Bishop Earl McCloud Jr., ecumenical affairs officer for the African Methodist Episcopal Church, cautioned the group during a panel discussion on perspectives from outside the PC(USA) that before the denomination takes its message ecumenically, “you must be clear about that ecumenical message yourself.”

The other panelists joining McCloud were Mercy Oduyoye, director of the Institute of African Women in Religion and Culture at Trinity Theological Seminary in Ghana, and the Rev. Kim Yong Bok of the Presbyterian Church of Korea.

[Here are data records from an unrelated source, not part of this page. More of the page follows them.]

Ti 4.052 11.103 12.439
Ti 2.544 13.684 12.387
Ti 5.472 13.695 12.376
Ti -0.108 3.313 12.483
Ti 4.223 5.902 12.506
Ti -0.28 8.522 12.495
Ti 5.615 8.504 12.55
Ti 1.272 5.947 12.568
Ti 2.655 8.497 12.605
N 1.364 2.379 13.618
N 4.292 2.438 13.577
N 1.12 12.862 13.637
N 5.439 15.36 13.578
N 2.763 4.922 13.72
N 5.657 4.893 13.733
N -0.326 10.363 13.742
N 4.077 12.933 13.737
N -0.099 4.889 13.768
N 4.308 7.502 13.803
N 2.532 10.395 13.789
N 5.403 10.395 13.829
N 1.118 7.726 13.937
Mo 1.327 3.854 15.044
Mo 4.039 3.883 15.068
Mo 5.771 6.43 15.09
Mo 2.882 6.502 15.072
Mo 1.113 11.383 15.127
Mo 5.624 13.909 15.115
Mo 2.06 1.147 15.241
Mo 6.667 3.719 15.226
Mo -0.511 8.806 15.199
Mo 3.935 11.397 15.161
Mo 2.918 13.994 15.183
Mo 0.17 6.25 15.302
Mo 4.79 8.903 15.285
Mo 2.164 9.014 15.379
N 1.363 2.516 6.519
N 4.303 2.508 6.507
N 5.698 5.094 6.538
N -0.303 10.194 6.533
N 1.09 12.778 6.503
N 4.032 12.771 6.515
N 5.425 15.36 6.5
N -0.176 5.085 6.577
N 2.76 5.092 6.558
N 1.23 7.635 6.587
N 4.164 7.645 6.587
N 2.635 10.193 6.555
N 5.572 10.198 6.574
Ti -0.105 1.63 7.283
Ti 2.834 1.625 7.273
Ti 1.299 4.21 7.33
Ti 4.235 4.208 7.304
Ti -0.384 11.911 7.279
Ti 2.557 11.912 7.297
Ti 5.498 11.915 7.321
Ti 3.952 14.485 7.273
Ti -0.235 6.782 7.385
Ti 2.702 6.784 7.379
Ti 5.639 6.787 7.36
Ti 1.163 9.346 7.35
Ti 4.104 9.349 7.372
N 1.431 0.797 8.807
N 2.819 3.378 8.849
N 5.766 3.376 8.823
N 1.158 11.055 8.845
N 2.554 13.647 8.806
N 5.497 13.635 8.82
N -0.118 3.372 8.877
N 1.287 5.933 8.917
N 4.218 5.938 8.901
N -0.246 8.486 8.899
N 2.691 8.491 8.92
N 5.625 8.498 8.921
N 4.093 11.053 8.874
Ti 1.372 2.464 9.945
Ti 5.44 15.339 9.949
Ti 4.321 2.474 9.951
Ti 5.704 5.048 9.968
Ti 2.76 5.055 10.002
Ti -0.303 10.2 9.984
Ti 2.643 10.196 10.018
Ti 5.591 10.205 10.05
Ti 1.105 12.768 9.954
Ti 4.034 12.773 9.964
Ti -0.168 5.066 10.06
Ti 1.248 7.634 10.095
Ti 4.176 7.643 10.088
N -0.066 1.634 11.197
N 2.874 1.64 11.174
N 4.273 4.204 11.227
N -0.345 11.934 11.176
N 2.589 11.936 11.207
N 5.525 11.936 11.243
N 3.993 14.505 11.169
N 1.329 4.203 11.273
N -0.211 6.778 11.333
N 2.729 6.773 11.338
N 5.67 6.769 11.3
N 1.194 9.359 11.295
N 4.12 9.353 11.33
Mo 2.98 2.506 17.341
Mo 5.729 2.487 17.342
Mo 0.258 2.509 17.376
Mo 2.099 5.072 17.384
Mo 4.807 5.09 17.38
Mo -0.625 12.752 17.377
Mo 2.09 12.759 17.408
Mo 4.811 12.76 17.419
Mo -0.648 5.046 17.471
Mo 1.177 7.622 17.495
Mo 3.908 7.617 17.479
Mo 0.248 10.205 17.451
Mo 2.995 10.227 17.518
Mo 5.717 10.213 17.489
Mo 2.08 1.202 19.622
Mo 1.194 3.76 19.643
Mo 3.921 3.766 19.625
Mo 6.639 3.772 19.616
Mo 2.974 14.065 19.644
Mo 0.273 6.332 19.675
Mo 3.005 6.332 19.664
Mo 5.735 6.331 19.651
Mo -0.663 8.917 19.675
Mo 2.07 8.919 19.692
Mo 4.812 8.912 19.698
Mo -1.58 11.496 19.656
Mo 1.145 11.499 19.67
Mo 3.88 11.499 19.672
Mo 0.265 2.475 21.868
Mo 2.987 2.482 21.878
Mo 5.708 2.481 21.89
Mo -0.637 5.047 21.88
Mo 2.091 5.045 21.872
Mo 4.82 5.044 21.875
Mo 1.174 7.627 21.891
Mo 3.904 7.623 21.882
Mo 0.261 10.219 21.9
Mo 2.987 10.209 21.895
Mo 5.717 10.208 21.889
Mo -0.66 12.782 21.879
Mo 2.073 12.787 21.884
Mo 4.802 12.787 21.891
Mo 2.105 1.188 24.113
Mo 1.169 3.762 24.11
Mo 3.899 3.774 24.117
Mo 6.635 3.755 24.13
Mo 0.27 6.334 24.123
Mo 2.995 6.337 24.123
Mo 5.716 6.344 24.119
Mo -0.654 8.913 24.119
Mo 2.084 8.913 24.127
Mo 4.812 8.915 24.116
Mo -1.565 11.486 24.125
Mo 1.159 11.497 24.136
Mo 3.864 11.507 24.132
Mo 2.986 14.057 24.134
Mo 0.287 2.503 26.238
Mo 5.736 2.513 26.218
Mo 2.991 2.566 26.213
Mo -0.645 5.059 26.238
Mo 4.836 5.075 26.247
Mo 1.154 7.609 26.24
Mo 0.211 10.127 26.207
Mo 3 10.142 26.225
Mo 5.67 10.185 26.233
Mo 4.839 12.79 26.214
Mo 2.119 5.038 26.251
Mo 3.872 7.647 26.251
Nb -0.63 12.77 26.324
Relaxed structures from a DFT study of Mg on Ga's site at the As core of the Lomer edge dislocation in GaAs (F-43m)

They can include metastable forms and reference structures, such as a clean host or a free molecule. Learned potentials proposed many of the starting structures, and made any amorphous part.

The defect in the dipole's cell (As280Ga279Mg, charge -1), relaxed in r2SCAN:
560
Lattice="19.9079 -20.1493 -2.0116 19.9108 20.1493 1.9971 0 0 16.0337" pbc="T T T"
Ga 19.943 -18.002 -0.008
As 22.042 -16.565 -0.008
As 18.07 -16.51 -0.007
Ga 24.433 -12.284 -0.01
Ga 20.442 -12.248 -0.008
Ga 16.545 -12.138 -0.004
Ga 12.657 -11.974 0.01
As 26.512 -10.886 -0.01
As 18.536 -10.751 -0.008
As 22.456 -10.812 -0.01
As 10.615 -10.692 -0.002
As 14.653 -10.657 -0.023
Ga 8.632 -6.681 -0.001
Ga 12.598 -6.681 -0.004
Ga 16.501 -6.562 -0.006
Ga 20.371 -6.475 -0.008
Ga 24.38 -6.469 -0.009
Ga 28.47 -6.38 -0.011
Ga 32.581 -6.381 -0.012
As 10.615 -5.366 -0.004
As 6.727 -5.226 -0.003
As 14.504 -5.226 -0.005
As 18.359 -5.035 -0.008
As 22.322 -5.027 -0.009
As 26.359 -4.977 -0.009
As 34.691 -4.978 -0.011
As 30.525 -4.859 -0.01
Ga 9.398 -1.24 -0.004
Ga 11.833 -1.24 -0.004
Ga 5.55 -0.824 -0.002
Ga 15.681 -0.823 -0.007
Ga 1.534 -0.742 -0.001
Ga 19.698 -0.741 -0.008
Ga 23.737 -0.697 -0.009
Ga 37.314 -0.697 -0.014
Ga 27.828 -0.636 -0.019
Ga 33.223 -0.636 -0.021
As 30.525 4.267 1.931
As 19.549 -19.403 1.997
Ga 18.313 -15.094 1.996
Ga 22.267 -15.141 1.996
As 20.346 -13.67 1.996
As 24.353 -13.737 1.995
As 16.513 -13.518 1.998
Ga 18.532 -9.359 1.997
Ga 22.456 -9.366 1.995
Ga 26.502 -9.395 1.994
Ga 10.616 -9.349 2
Ga 14.631 -9.336 1.998
As 8.607 -8.024 2.001
As 12.623 -8.024 1.999
As 16.581 -7.93 1.998
As 20.473 -7.898 1.996
As 24.466 -7.93 1.995
As 28.512 -7.878 1.994
Ga 10.615 -4.033 2
Ga 6.843 -3.865 2.001
Ga 14.388 -3.866 1.999
Ga 18.165 -3.623 1.996
Ga 22.137 -3.594 1.995
Ga 26.229 -3.518 1.995
Ga 34.822 -3.518 1.993
Ga 30.526 -3.359 1.992
As 8.791 -2.514 2
As 12.44 -2.516 2
As 5.119 -2.215 2.002
As 16.112 -2.215 1.997
As 20.053 -2.147 1.997
As 24.064 -2.117 1.996
As 36.986 -2.117 1.991
As 28.23 -2.023 1.997
As 32.822 -2.023 1.995
Ga 8.181 1.908 2.001
Ga 13.051 1.908 1.998
Ga 4.05 2.097 2.003
Ga 17.182 2.097 1.996
Ga 21.197 2.147 1.995
Ga 25.141 2.212 1.995
Ga 35.91 2.212 1.989
Ga 28.807 2.69 1.963
Ga 32.243 2.688 1.962
As 10.616 3.104 2
As 6.239 3.466 2.002
As 14.993 3.466 1.999
As 19.098 3.584 1.998
As 23.07 3.639 1.997
As 26.775 3.938 1.999
As 34.275 3.937 1.997
Ga 8.6 7.716 2.001
Ga 12.633 7.716 2
Ga 16.708 7.865 1.998
Ga 20.7 7.902 1.996
Ga 24.596 8.011 1.997
Ga 28.485 8.174 2.01
As 10.617 9.24 2
As 14.628 9.263 1.999
As 18.685 9.337 1.998
As 22.606 9.398 1.994
As 26.489 9.492 1.978
Ga 24.641 13.587 1.995
Ga 16.762 13.679 1.999
Ga 20.771 13.674 1.997
As 18.82 15.122 1.998
As 22.783 15.114 1.996
Ga 19.944 -18.002 4.001
As 22.043 -16.565 3.999
As 18.071 -16.51 4
Ga 24.433 -12.284 3.999
Ga 20.442 -12.247 4.001
Ga 16.546 -12.138 4
Ga 12.658 -11.973 3.988
As 26.513 -10.885 3.998
As 18.536 -10.751 4.003
As 22.457 -10.811 4
As 10.615 -10.691 4.002
As 14.653 -10.656 4.019
Ga 8.632 -6.681 4.003
Ga 12.598 -6.681 4.001
Ga 16.502 -6.562 4.002
Ga 20.371 -6.474 4
Ga 24.381 -6.468 3.999
Ga 28.471 -6.378 3.997
Ga 32.58 -6.378 3.997
As 10.615 -5.366 4.004
As 6.727 -5.226 4.005
As 14.504 -5.226 4.003
As 18.359 -5.034 4.001
As 22.322 -5.027 4
As 26.359 -4.977 3.998
As 34.691 -4.977 3.996
As 30.525 -4.856 3.997
Ga 9.398 -1.24 4.003
Ga 11.833 -1.24 4.004
Ga 5.55 -0.824 4.006
Ga 15.681 -0.823 4.001
Ga 1.534 -0.741 4.007
Ga 19.698 -0.74 4.001
Ga 23.738 -0.694 3.999
Ga 37.313 -0.694 3.994
Ga 27.842 -0.602 3.998
Ga 33.209 -0.602 3.996
As 7.748 0.527 4.006
As 13.482 0.527 4.002
As 3.674 0.694 4.008
As 17.556 0.694 4.001
As 21.591 0.746 4
As 25.63 0.819 4
As 35.422 0.82 3.994
As 29.282 1.372 3.998
As 31.767 1.371 3.997
Ga 10.616 4.631 4.004
Ga 6.405 4.909 4.006
Ga 14.827 4.908 4.003
Ga 18.874 5.008 4.001
Ga 22.828 5.055 4
Ga 26.656 5.332 3.998
Ga 34.397 5.331 3.996
Mg 30.528 5.595 4.002
As 8.583 6.211 4.005
As 12.649 6.211 4.004
As 16.787 6.412 4.002
As 20.795 6.479 4.001
As 24.628 6.631 3.999
As 28.441 6.873 3.999
As 32.613 6.875 3.996
Ga 10.617 10.746 4.004
Ga 14.64 10.754 4.004
Ga 18.686 10.782 4.002
Ga 22.61 10.79 4
Ga 26.511 10.812 3.999
As 16.676 12.219 4.003
As 24.561 12.219 3.999
As 12.629 12.271 4.004
As 20.668 12.251 4.001
Ga 22.977 16.526 4
Ga 19.006 16.555 4.002
As 21.088 18.002 4.001
As 19.548 -19.404 6.005
Ga 18.284 -15.094 6.003
Ga 22.253 -15.142 6.004
As 20.326 -13.672 6.004
As 24.345 -13.738 6.003
As 16.471 -13.517 6.005
Ga 18.533 -9.358 6.007
Ga 22.456 -9.366 6.004
Ga 26.501 -9.395 6.002
Ga 10.615 -9.342 5.996
Ga 14.638 -9.317 6.015
As 8.607 -8.018 6.01
As 12.623 -8.018 6.008
As 16.589 -7.92 6.013
As 20.474 -7.898 6.006
As 24.466 -7.93 6.003
As 28.512 -7.878 6.001
Ga 10.615 -4.032 6.007
Ga 6.843 -3.864 6.008
Ga 14.388 -3.865 6.007
Ga 18.165 -3.622 6.005
Ga 22.137 -3.594 6.004
Ga 26.229 -3.517 6.001
Ga 34.823 -3.518 5.999
Ga 30.526 -3.359 6.002
As 8.791 -2.513 6.008
As 12.44 -2.514 6.008
As 5.119 -2.215 6.011
As 16.112 -2.214 6.006
As 20.053 -2.146 6.005
As 24.064 -2.117 6.003
As 36.986 -2.117 5.998
As 28.23 -2.023 5.999
As 32.822 -2.023 5.997
Ga 8.181 1.908 6.01
Ga 13.051 1.908 6.007
Ga 4.05 2.097 6.012
Ga 17.182 2.098 6.005
Ga 21.197 2.148 6.005
Ga 25.141 2.212 6.004
Ga 35.911 2.212 5.999
Ga 28.805 2.689 6.032
Ga 32.244 2.686 6.032
As 10.616 3.104 6.008
As 6.239 3.466 6.01
As 14.993 3.466 6.007
As 19.098 3.584 6.005
As 23.07 3.639 6.003
As 26.775 3.938 5.998
As 34.275 3.936 5.995
Ga 8.601 7.717 6.009
Ga 12.633 7.716 6.008
Ga 16.708 7.865 6.007
Ga 20.7 7.902 6.006
Ga 24.596 8.012 6.001
Ga 28.484 8.175 5.986
As 10.617 9.241 6.009
As 14.628 9.264 6.008
As 18.685 9.337 6.007
As 22.605 9.398 6.005
As 26.488 9.492 6.02
Ga 24.64 13.587 6.003
Ga 16.761 13.68 6.007
Ga 20.77 13.675 6.005
As 18.82 15.123 6.006
As 22.782 15.114 6.005
As 30.525 4.265 6.07
Ga 19.94 -18.002 8.009
As 22.038 -16.566 8.008
As 18.065 -16.511 8.008
Ga 24.429 -12.285 8.007
Ga 20.436 -12.25 8.009
Ga 16.54 -12.142 8.009
Ga 12.632 -11.979 8.004
As 26.51 -10.887 8.006
As 18.53 -10.753 8.01
As 22.451 -10.814 8.007
As 10.615 -10.672 8.011
As 14.638 -10.673 8.012
Ga 8.633 -6.676 8.012
Ga 12.597 -6.676 8.01
Ga 16.504 -6.556 8.015
Ga 20.371 -6.473 8.009
Ga 24.381 -6.469 8.006
Ga 28.47 -6.38 8.006
Ga 32.581 -6.38 8.005
As 10.614 -5.36 8.013
As 6.727 -5.223 8.014
As 14.504 -5.223 8.012
As 18.361 -5.03 8.012
As 22.322 -5.027 8.008
As 26.359 -4.977 8.005
As 34.691 -4.978 8.003
As 30.525 -4.859 8.004
Ga 9.398 -1.239 8.011
Ga 11.833 -1.239 8.012
Ga 5.55 -0.823 8.015
Ga 15.681 -0.823 8.01
Ga 1.533 -0.74 8.016
Ga 19.698 -0.74 8.009
Ga 23.737 -0.697 8.008
Ga 37.314 -0.697 8.003
Ga 27.828 -0.636 8.015
Ga 33.224 -0.636 8.013
As 7.748 0.528 8.014
As 13.483 0.528 8.011
As 3.674 0.694 8.016
As 17.557 0.694 8.009
As 21.592 0.746 8.008
As 25.631 0.814 8.008
As 35.421 0.815 8.002
As 29.281 1.321 8.021
As 31.767 1.318 8.02
Ga 10.616 4.631 8.013
Ga 6.4 4.909 8.014
Ga 14.832 4.908 8.011
Ga 18.888 5.008 8.009
Ga 22.857 5.055 8.007
Ga 26.689 5.309 8.001
Ga 34.361 5.308 7.999
Ga 30.525 5.559 8.036
As 8.581 6.211 8.013
As 12.651 6.211 8.012
As 16.796 6.41 8.011
As 20.815 6.477 8.009
As 24.669 6.633 8.006
As 28.523 6.842 8.002
As 32.528 6.842 8
Ga 10.617 10.746 8.013
Ga 14.641 10.754 8.012
Ga 18.686 10.782 8.011
Ga 22.609 10.792 8.009
Ga 26.503 10.831 8.016
As 16.676 12.219 8.011
As 24.553 12.23 8.014
As 12.629 12.271 8.012
As 20.667 12.252 8.01
Ga 22.977 16.527 8.009
Ga 19.006 16.555 8.01
As 21.088 18.003 8.009
As 19.547 -19.403 10.014
Ga 18.282 -15.096 10.014
Ga 22.251 -15.142 10.013
As 20.323 -13.673 10.013
As 24.343 -13.739 10.011
As 16.469 -13.518 10.015
Ga 18.529 -9.36 10.014
Ga 22.453 -9.368 10.011
Ga 26.5 -9.396 10.01
Ga 10.615 -9.335 10.017
Ga 14.627 -9.331 10.015
As 8.606 -8.015 10.018
As 12.623 -8.015 10.016
As 16.579 -7.929 10.015
As 20.471 -7.899 10.013
As 24.464 -7.932 10.01
As 28.511 -7.88 10.009
Ga 10.615 -4.029 10.017
Ga 6.844 -3.862 10.018
Ga 14.387 -3.863 10.016
Ga 18.166 -3.618 10.014
Ga 22.136 -3.595 10.012
Ga 26.224 -3.527 10.013
Ga 34.828 -3.528 10.011
Ga 30.526 -3.37 10.011
As 8.791 -2.51 10.017
As 12.44 -2.512 10.017
As 5.119 -2.213 10.019
As 16.112 -2.213 10.014
As 20.055 -2.144 10.014
As 24.064 -2.119 10.012
As 36.986 -2.12 10.007
As 28.226 -2.04 10.016
As 32.826 -2.04 10.014
Ga 8.179 1.908 10.018
Ga 13.053 1.908 10.015
Ga 4.048 2.098 10.02
Ga 17.185 2.098 10.014
Ga 21.2 2.147 10.013
Ga 25.14 2.205 10.011
Ga 35.912 2.205 10.005
Ga 28.794 2.675 10.012
Ga 32.255 2.672 10.011
As 10.616 3.105 10.017
As 6.237 3.466 10.018
As 14.995 3.466 10.015
As 19.102 3.584 10.014
As 23.075 3.638 10.012
As 26.775 3.934 10.008
As 34.274 3.933 10.006
As 30.526 4.272 10.034
Ga 8.599 7.716 10.017
Ga 12.634 7.716 10.016
Ga 16.712 7.864 10.015
Ga 20.706 7.899 10.013
Ga 24.6 8.008 10.01
Ga 28.509 8.17 10.004
As 10.617 9.239 10.017
As 14.631 9.262 10.015
As 18.689 9.335 10.015
As 22.611 9.397 10.012
As 26.502 9.476 10.013
Ga 24.638 13.594 10.016
Ga 16.762 13.68 10.015
Ga 20.77 13.676 10.014
As 18.819 15.123 10.014
As 22.78 15.119 10.016
Ga 19.94 -18.002 12.018
As 22.038 -16.566 12.017
As 18.065 -16.511 12.019
Ga 24.429 -12.285 12.016
Ga 20.436 -12.25 12.017
Ga 16.54 -12.142 12.02
Ga 12.631 -11.98 12.028
As 26.51 -10.887 12.015
As 18.529 -10.753 12.018
As 22.452 -10.813 12.016
As 10.615 -10.672 12.023
As 14.638 -10.673 12.018
Ga 8.633 -6.677 12.023
Ga 12.597 -6.676 12.021
Ga 16.503 -6.556 12.015
Ga 20.37 -6.474 12.016
Ga 24.378 -6.474 12.015
Ga 28.469 -6.384 12.014
Ga 32.582 -6.385 12.013
As 10.614 -5.36 12.02
As 6.727 -5.223 12.021
As 14.503 -5.224 12.02
As 18.36 -5.031 12.015
As 22.321 -5.028 12.016
As 26.356 -4.985 12.014
As 34.695 -4.986 12.012
As 30.525 -4.866 12.013
Ga 9.398 -1.238 12.022
Ga 11.833 -1.239 12.022
Ga 5.549 -0.823 12.024
Ga 15.681 -0.822 12.019
Ga 1.533 -0.74 12.025
Ga 19.699 -0.74 12.018
Ga 23.737 -0.699 12.016
Ga 37.314 -0.699 12.012
Ga 27.827 -0.629 12.015
Ga 33.226 -0.629 12.013
As 7.747 0.528 12.023
As 13.483 0.528 12.02
As 3.673 0.694 12.025
As 17.558 0.694 12.018
As 21.593 0.746 12.017
As 25.63 0.815 12.017
As 35.421 0.815 12.011
As 29.281 1.336 12.015
As 31.767 1.333 12.014
Ga 10.616 4.631 12.021
Ga 6.399 4.909 12.023
Ga 14.833 4.908 12.02
Ga 18.89 5.007 12.018
Ga 22.859 5.053 12.017
Ga 26.688 5.305 12.015
Ga 34.362 5.304 12.013
Ga 30.526 5.581 12.015
As 8.58 6.211 12.022
As 12.652 6.211 12.02
As 16.797 6.41 12.019
As 20.818 6.476 12.018
As 24.671 6.632 12.016
As 28.517 6.845 12.015
As 32.534 6.845 12.013
Ga 10.617 10.744 12.021
Ga 14.642 10.753 12.02
Ga 18.689 10.781 12.018
Ga 22.612 10.79 12.016
Ga 26.514 10.818 12.016
As 16.678 12.217 12.018
As 24.562 12.221 12.016
As 12.63 12.269 12.02
As 20.67 12.25 12.018
Ga 22.975 16.531 12.018
Ga 19.007 16.554 12.019
As 21.087 18.005 12.018
As 19.548 -19.405 14.022
Ga 18.284 -15.093 14.024
Ga 22.253 -15.141 14.021
As 20.325 -13.672 14.022
As 24.345 -13.738 14.02
As 16.471 -13.517 14.025
Ga 18.532 -9.359 14.022
Ga 22.455 -9.367 14.02
Ga 26.501 -9.396 14.019
Ga 10.615 -9.343 14.037
Ga 14.638 -9.318 14.014
As 8.607 -8.019 14.025
As 12.623 -8.018 14.023
As 16.588 -7.92 14.017
As 20.474 -7.898 14.02
As 24.465 -7.931 14.02
As 28.512 -7.88 14.019
Ga 10.615 -4.032 14.027
Ga 6.844 -3.865 14.027
Ga 14.388 -3.865 14.025
Ga 18.165 -3.623 14.022
Ga 22.135 -3.596 14.02
Ga 26.223 -3.528 14.016
Ga 34.828 -3.529 14.014
Ga 30.526 -3.37 14.016
As 8.791 -2.513 14.025
As 12.44 -2.514 14.026
As 5.119 -2.215 14.028
As 16.112 -2.215 14.023
As 20.053 -2.147 14.022
As 24.064 -2.12 14.02
As 36.987 -2.12 14.015
As 28.225 -2.041 14.014
As 32.826 -2.041 14.012
Ga 8.179 1.908 14.027
Ga 13.053 1.908 14.024
Ga 4.047 2.098 14.029
Ga 17.185 2.098 14.022
Ga 21.2 2.147 14.022
Ga 25.14 2.205 14.023
Ga 35.911 2.205 14.017
Ga 28.795 2.675 14.018
Ga 32.254 2.673 14.017
As 10.615 3.105 14.025
As 6.237 3.466 14.027
As 14.995 3.466 14.024
As 19.102 3.584 14.023
As 23.076 3.638 14.023
As 26.775 3.934 14.022
As 34.274 3.933 14.02
As 30.526 4.273 13.996
Ga 8.599 7.716 14.026
Ga 12.634 7.716 14.025
Ga 16.712 7.864 14.023
Ga 20.706 7.899 14.022
Ga 24.6 8.008 14.022
Ga 28.51 8.169 14.027
As 10.617 9.24 14.025
As 14.631 9.262 14.024
As 18.689 9.335 14.023
As 22.611 9.397 14.02
As 26.503 9.475 14.019
Ga 24.638 13.593 14.016
Ga 16.765 13.675 14.023
Ga 20.771 13.675 14.022
As 18.82 15.121 14.022
As 22.781 15.118 14.019
As 7.748 0.527 16.031
As 13.482 0.527 16.028
As 3.674 0.693 16.033
As 17.557 0.694 16.026
As 21.591 0.745 16.025
As 25.631 0.813 16.026
As 35.42 0.814 16.02
As 29.281 1.32 16.009
As 31.767 1.318 16.007
Ga 10.616 4.631 16.03
Ga 6.4 4.909 16.031
Ga 14.832 4.909 16.028
Ga 18.888 5.008 16.027
Ga 22.857 5.056 16.028
Ga 26.69 5.309 16.03
Ga 34.361 5.308 16.027
Ga 30.526 5.556 15.998
As 8.581 6.211 16.03
As 12.651 6.211 16.029
As 16.796 6.411 16.028
As 20.815 6.477 16.027
As 24.67 6.633 16.026
As 28.524 6.841 16.029
As 32.528 6.841 16.027
Ga 10.617 10.745 16.03
Ga 14.641 10.753 16.028
Ga 18.686 10.781 16.027
Ga 22.609 10.791 16.024
Ga 26.503 10.83 16.016
As 16.677 12.217 16.029
As 24.553 12.229 16.018
As 12.63 12.269 16.03
As 20.667 12.251 16.025
Ga 22.977 16.526 16.026
Ga 19.007 16.553 16.027
As 21.089 18.002 16.026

McCloud stressed understanding what “undergirds” the ecumenical stances of the Presbyterian Church, and challenged the denomination to stand firm in that so “a little wind does not blow your foundation completely away.”

“You must stand for justice in God’s word,” McCloud said. “And in standing, you must speak truth to power.”

Simultaneously, McCloud encouraged the formation of close individual relationships in order to ultimately form close ecumenical relationships.

“Before people want to know that you care, they want to know that you care,” he said. “The church is at its best when we walk together children and don’t get weary.”